Similarly, we update the biases. Let's start with $b_7$:

$\frac{\partial E_{total}}{\partial b_{7}} = \frac{\partial E_{\text{total}}}{\partial out_{n_9}}  \cdot  \frac{\partial out_{n_9}}{\partial net_{n_9}}  \cdot  \frac{\partial net_{n_9}}{\partial b_{7}}$

$net_{n_9} = w_{16}  \cdot  out_{n_6} + w_{17}  \cdot  out_{n_7} + w_{18}  \cdot  out_{n_8} + b_7$  

$\frac{\partial net_{n_9}}{\partial b_7} = 1$

$\frac{\partial E_{\text{total}}}{\partial b_7} = (0.7935) \cdot (0.1579) \cdot 1 = 0.1253$

$b_7^{\text{new}} = b_7^{\text{old}} - \eta \cdot \frac{\partial E_{\text{total}}}{\partial b_7}$

$b_7^{\text{new}} = -0.7 - 0.01 \cdot 0.1253 = -0.701253$

Iterative Training and Error Reduction

To update the weights and biases in the hidden layers, we need to propagate the error backward from the output layer to the hidden layers. We'll start by calculating the partial derivatives for the weights of the synapses going in the second hidden layer, and then move to the weights of the synapses going in the first hidden layer.

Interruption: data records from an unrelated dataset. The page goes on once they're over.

HSE predicts that BaB6 (barium hexaboride) in Pm-3m has a computed band gap Eg of 0.39 eV.

HSE predicts that Zn3MoO6 in C2 has a computed band gap Eg of 3.24 eV.

r²SCAN gives Mn2IrPt in P4/mmm a compression modulus of 193 GPa.

r2SCAN+U predicts that SrMnWO6 in P-1 has a computed smallest valence-to-conduction band separation at the same k-point of 1.29 eV.

r2SCAN+DMFT at 600 K with a fixed double counting predicts that GdCo in I41/amd (double counting: fixed, kelvin: 600) has a spectral weight on magnetic ions normalised to the total at the poorer edge of the DMFT energy gap, assigned 0 if there is no gap or a broad band sets it of 0.00 %.

r2SCAN+U gives Mg7Ni2Mn7O16 in P-42m an atomic volume of 10.0 A^3/atom.

anisotropic Eliashberg theory in PBEsol gives YFeSi in P4/nmm an anisotropic Eliashberg Tc of 0.5 K.

r²SCAN predicts that Co4RhPt3 in P4/mmm has an atomic volume of 13.2 A^3/atom.

r2SCAN+rVV10 gives Y2NbS5 in P-3 a net magnetization of 0.02 Bohr magnetons per atom.

r2SCAN+U predicts that Li3Ni2Fe3O8 in P4332 has a shear modulus of 93 GPa and an elastic modulus (E) of 233 GPa.

r²SCAN predicts that Al2Hf3N5 in C2/m has a calculated density of 10.50 g/cm^3, a formation energy ΔEcp relative to the most competing phases of 293 meV atom⁻¹, a cohesive energy of 6.53 eV atom⁻¹ and a density of states at the Fermi level of 0.24 per eV per atom.

r2SCAN+U+rVV10 gives NiSb2O4 in P21/c a calculated density of 5.58 g/cm^3.

r2SCAN+rVV10 predicts that IrP2 (iridium diphosphide) in P21/c has a net magnetization of 0.00 Bohr magnetons per atom.

r²SCAN gives BaB2C2 in I4/mcm a compression modulus of 127 GPa.

r2SCAN+rVV10 gives Cr2SiBi in P-1 a calculated density of 7.76 g/cm^3, a formation energy ΔEcp relative to the most competing phases of 100 meV atom⁻¹, a cohesive energy of 3.78 eV atom⁻¹ and a density of states at the Fermi level of 0.53 per eV per atom.

r2SCAN+U+rVV10 gives Li7CdMn6S7Br7 in P2/m a net magnetization of 0.00 Bohr magnetons per atom.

$\frac{\partial E_{total}}{\partial w_{7}} = \frac{\partial E_{\text{total}}}{\partial out_{n_9}}  \cdot  \frac{\partial out_{n_9}}{\partial net_{n_9}}  \cdot  \frac{\partial net_{n_9}}{\partial out_{n_6}}  \cdot  \frac{\partial out_{n_6}}{\partial net_{n_6}}  \cdot  \frac{\partial net_{n_6}}{\partial w_7}$

$\frac{\partial E_{\text{total}}}{\partial out_{n_9}} = 0.7935$

$\frac{\partial out_{n_9}}{\partial net_{n_9}} = 0.1579$

$\frac{\partial net_{n_9}}{\partial out_{n_6}} = w_{16} = 0.7$

$\frac{\partial net_{n_6}}{\partial w_{7}} = out_{n_3} = 0.343$

$\frac{\partial E_{total}}{\partial w_{7}} = 0.7935  \cdot  0.1579  \cdot  0.7  \cdot  1  \cdot  0.343 = 0.03008$

Now, update the weight $w_{10}$ using the learning rate $\eta = 0.01$:

$w_{7}^{\text{new}} = w_{7}^{\text{old}} - \eta \cdot \frac{\partial E_{\text{total}}}{\partial w_{7}}$

$w_{7}^{\text{new}} = 0.7 - 0.01  \cdot  0.03008 = 0.699$

Similarly, for $w_1$ we apply the chain rule:

$\frac{\partial E_{\text{total}}}{\partial w_{1}} = \frac{\partial E_{\text{total}}}{\partial out_{n_9}} \cdot \frac{\partial out_{n_9}}{\partial net_{n_9}} \cdot \frac{\partial net_{n_9}}{\partial out_{n_6}} \cdot \frac{\partial out_{n_6}}{\partial net_{n_6}} \cdot \frac{\partial net_{n_6}}{\partial out_{n_3}} \cdot \frac{\partial out_{n_3}}{\partial net_{n_3}} \cdot \frac{\partial net_{n_3}}{\partial w_{1}}$

By iterating this process (training), the total error decreases, and the neural network improves its task performance.

In this post, we've covered the mathematics behind a basic neural network, focusing on how the inputs, weights, and biases interact to produce the final output. We've walked through the process of forward propagation, calculating the output of each node, and applied the backpropagation algorithm to update the weights and biases, reducing the total error.

Until next time, signing off.